This package provides command-line tools for developers, helping with common Unicode tasks, like generating, transforming, and inspecting strings.
Install the unic-cli
package using Cargo.
$ cargo install unic-cli
The unic-echo
command generates Unicode strings, similar to the common echo
command.
# Normally, the output ends with a newline
$ unic-echo Hello سلام
Hello سلام
# Get the codepoints or UTF-8/UTF-16, instead of plain text
$ unic-echo Hello سلام -o codepoints
U+0048 U+0065 U+006C U+006C U+006F U+0020 U+0633 U+0644 U+0627 U+0645
# Or see how to escape as a Rust string literal
$ unic-echo Hello سلام -o rust-escape
"Hello \u{633}\u{644}\u{627}\u{645}"
# Also the input can be in codepoints, or UTF-8/UTF-16 hex
$ unic-echo -i codepoints U+0 U+20 U+41 U+A0 -o rust-escape
"\u{0} A\u{a0}"
$ unic-echo --help
Write arguments to the standard output
USAGE:
unic-echo [FLAGS] [OPTIONS] [STRINGS]...
FLAGS:
-h, --help Prints help information
-n, --no-newline No trailing newline
-V, --version Prints version information
OPTIONS:
-i, --input <FORMAT> Specify input format (see list below)
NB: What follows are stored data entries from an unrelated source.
Relaxed point defects in HgCdTe2 (R3m)

Each is one defect in a periodic cell, named by the atoms that it adds and removes. Nearby atoms may have rearranged, and its site needn't be the most stable one. Unless it was free, the lattice is the bulk crystal's, which may come from another functional.

One Te vacancy (Cd12Hg12Te23, charge -2), relaxed in r2SCAN+rVV10:
47
Lattice="-9.2294 2.6643 -7.5192 -2.3073 -9.325 -7.5192 -11.5367 1.3321 7.5192" pbc="T T T"
Te -11.419 -6.576 -12.085
Cd -11.368 -3.835 -11.205
Hg -19.722 -5.034 -8.741
Te -4.681 -7.835 -8.483
Te -11.484 -3.897 -8.358
Te -6.891 -3.929 -8.419
Te -9.102 0.188 -8.422
Te -16.328 -4.107 -8.306
Hg -9.202 -5.348 -7.49
Hg -13.893 -5.226 -7.501
Hg -2.529 -9.195 -7.351
Hg -11.416 -1.197 -7.442
Te -18.441 -5.243 -4.973
Te -20.683 -1.313 -4.86
Te -6.87 -1.303 -4.662
Te -13.742 -5.32 -4.572
Te -9.123 -5.315 -4.613
Te -4.547 -5.301 -4.633
Te -16.08 -1.365 -4.649
Te -11.458 -1.301 -4.593
Te -13.789 2.686 -4.63
Cd -11.426 -6.752 -3.859
Cd -16.234 -6.578 -3.853
Cd -18.487 -2.701 -3.767
Cd -4.522 -2.603 -3.739
Cd -11.458 1.383 -3.675
Cd -6.693 1.391 -3.748
Cd -6.807 -6.653 -3.574
Cd -13.802 -2.636 -3.568
Cd -9.139 -2.635 -3.591
Cd -16.094 1.265 -3.645
Te -4.577 -2.663 -0.883
Te -6.943 1.299 -0.903
Te -11.509 1.382 -0.851
Te -16.077 1.655 -0.852
Te -9.41 -2.94 -0.819
Te -13.526 -2.766 -0.758
Hg -12.257 -5.467 -0.475
Hg -14.01 -0.089 -0.174
Hg -6.944 -4.063 -0.058
Hg -9.311 -0.24 -0.145
Hg -16.02 -3.771 0.003
Hg -4.611 0.012 0.04
Hg -18.268 0.11 -0.048
Te -9.152 -0.085 2.771
Te -13.768 0.052 2.814
Cd -11.515 -1.391 3.744

Relaxed structures: In3PAs2

One point defect at a time was put into In3PAs2: P vacancy; As vacancy (site 2 of 2); In vacancy (next to 3 As and 1 P). The perfect cell has 24 atoms. Its lattice was held, and the atoms relaxed.

A neutral P vacancy in In3PAs2 (P3m1), 24-atom cell, spin-polarized, relaxed in PBEsol (GPAW):
{"group": "P3m1", "cell": {"a": 8.496, "c": 10.413}, "sites": [["As", "1b", "1/3", "2/3", 0.0079], ["As", "1c", "2/3", "1/3", 0.3304], ["As", "3d", 0.1557, 0.3115, 0.3443], ["As", "3d", 0.3284, 0.1642, 0.9871], ["In", "1a", 0, 0, 0.4907], ["In", "1b", "1/3", "2/3", 0.7503], ["In", "1c", "2/3", "1/3", 0.0735], ["In", "3d", 0.0062, 0.5031, 0.4138], ["In", "3d", 0.1632, 0.3264, 0.0889], ["In", "3d", 0.3335, 0.1667, 0.7312], ["P", "3d", 0.0045, 0.5023, 0.6613]]}

A neutral As vacancy (site 2 of 2) in In3PAs2 (P3m1), 24-atom cell, spin-polarized, relaxed in PBEsol (GPAW):
{"group": "P3m1", "cell": {"a": 8.496, "c": 10.413}, "sites": [["As", "1c", "2/3", "1/3", 0.9914], ["As", "3d", 0.0046, 0.5023, 0.3296], ["As", "3d", 0.1556, 0.3111, 0.0053], ["In", "1a", 0, 0, 0.152], ["In", "1b", "1/3", "2/3", 0.4295], ["In", "1c", "2/3", "1/3", 0.7341], ["In", "3d", 0.0067, 0.5033, 0.074], ["In", "3d", 0.1634, 0.3269, 0.7492], ["In", "3d", 0.3258, 0.1629, 0.4101], ["P", "1b", "1/3", "2/3", 0.6779], ["P", "3d", 0.3284, 0.1642, 0.6582]]}

A neutral In vacancy (next to 3 As and 1 P) in In3PAs2 (P3m1), 24-atom cell, relaxed in PBEsol (GPAW):
{"group": "P3m1", "cell": {"a": 8.496, "c": 10.413}, "sites": [["As", "1b", "1/3", "2/3", 0.0045], ["As", "1c", "2/3", "1/3", 0.3352], ["As", "3d", 0.1456, 0.2911, 0.349], ["As", "3d", 0.3284, 0.1642, 0.9938], ["In", "1b", "1/3", "2/3", 0.7463], ["In", "1c", "2/3", "1/3", 0.0796], ["In", "3d", 0.0103, 0.5051, 0.4171], ["In", "3d", 0.1651, 0.3302, 0.0962], ["In", "3d", 0.3224, 0.1612, 0.7354], ["P", "1a", 0, 0, 0.6396], ["P", "3d", 0.5001, 0.0002, 0.6657]]}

-o, --output <FORMAT> Specify output format (see list below)
ARGS:
<STRINGS>... Input strings (expected valid Unicode)
INPUT FORMATS:
plain Plain Unicode characters (default)
codepoints Unicode codepoints (hex)
utf8-hex UTF-8 bytes (hex)
utf16-hex UTF-16 words (hex)
OUTPUT FORMATS:
plain Plain Unicode characters (default)
codepoints Unicode codepoints (hex)
utf8-hex UTF-8 bytes (hex)
utf16-hex UTF-16 words (hex)
braces-escape String literal with \u{...} escapes for
| js6-escape control and non-ASCII characters
| rust-escape
braces-escape-all String literal with \u{...} escapes for
| js6-escape-all all characters
| rust-escape-all
braces-escape-control String literal with \u{...} escapes for
| js6-escape-control control characters
| rust-escape-control
The unic-inspector
command lists the Unicode characters in the input string,
along with their properties.
$ unic-inspector Hello سلام
H | U+0048 | LATIN CAPITAL LETTER H | Uppercase_Letter
e | U+0065 | LATIN SMALL LETTER E | Lowercase_Letter
l | U+006C | LATIN SMALL LETTER L | Lowercase_Letter
l | U+006C | LATIN SMALL LETTER L | Lowercase_Letter
o | U+006F | LATIN SMALL LETTER O | Lowercase_Letter
| U+0020 | SPACE | Space_Separator
س | U+0633 | ARABIC LETTER SEEN | Other_Letter
ل | U+0644 | ARABIC LETTER LAM | Other_Letter
ا | U+0627 | ARABIC LETTER ALEF | Other_Letter
م | U+0645 | ARABIC LETTER MEEM | Other_Letter
Soon, this tool will allow selecting which properties to show, as well as support grouping characters by Grapheme Clusters, Words, Sentences, etc.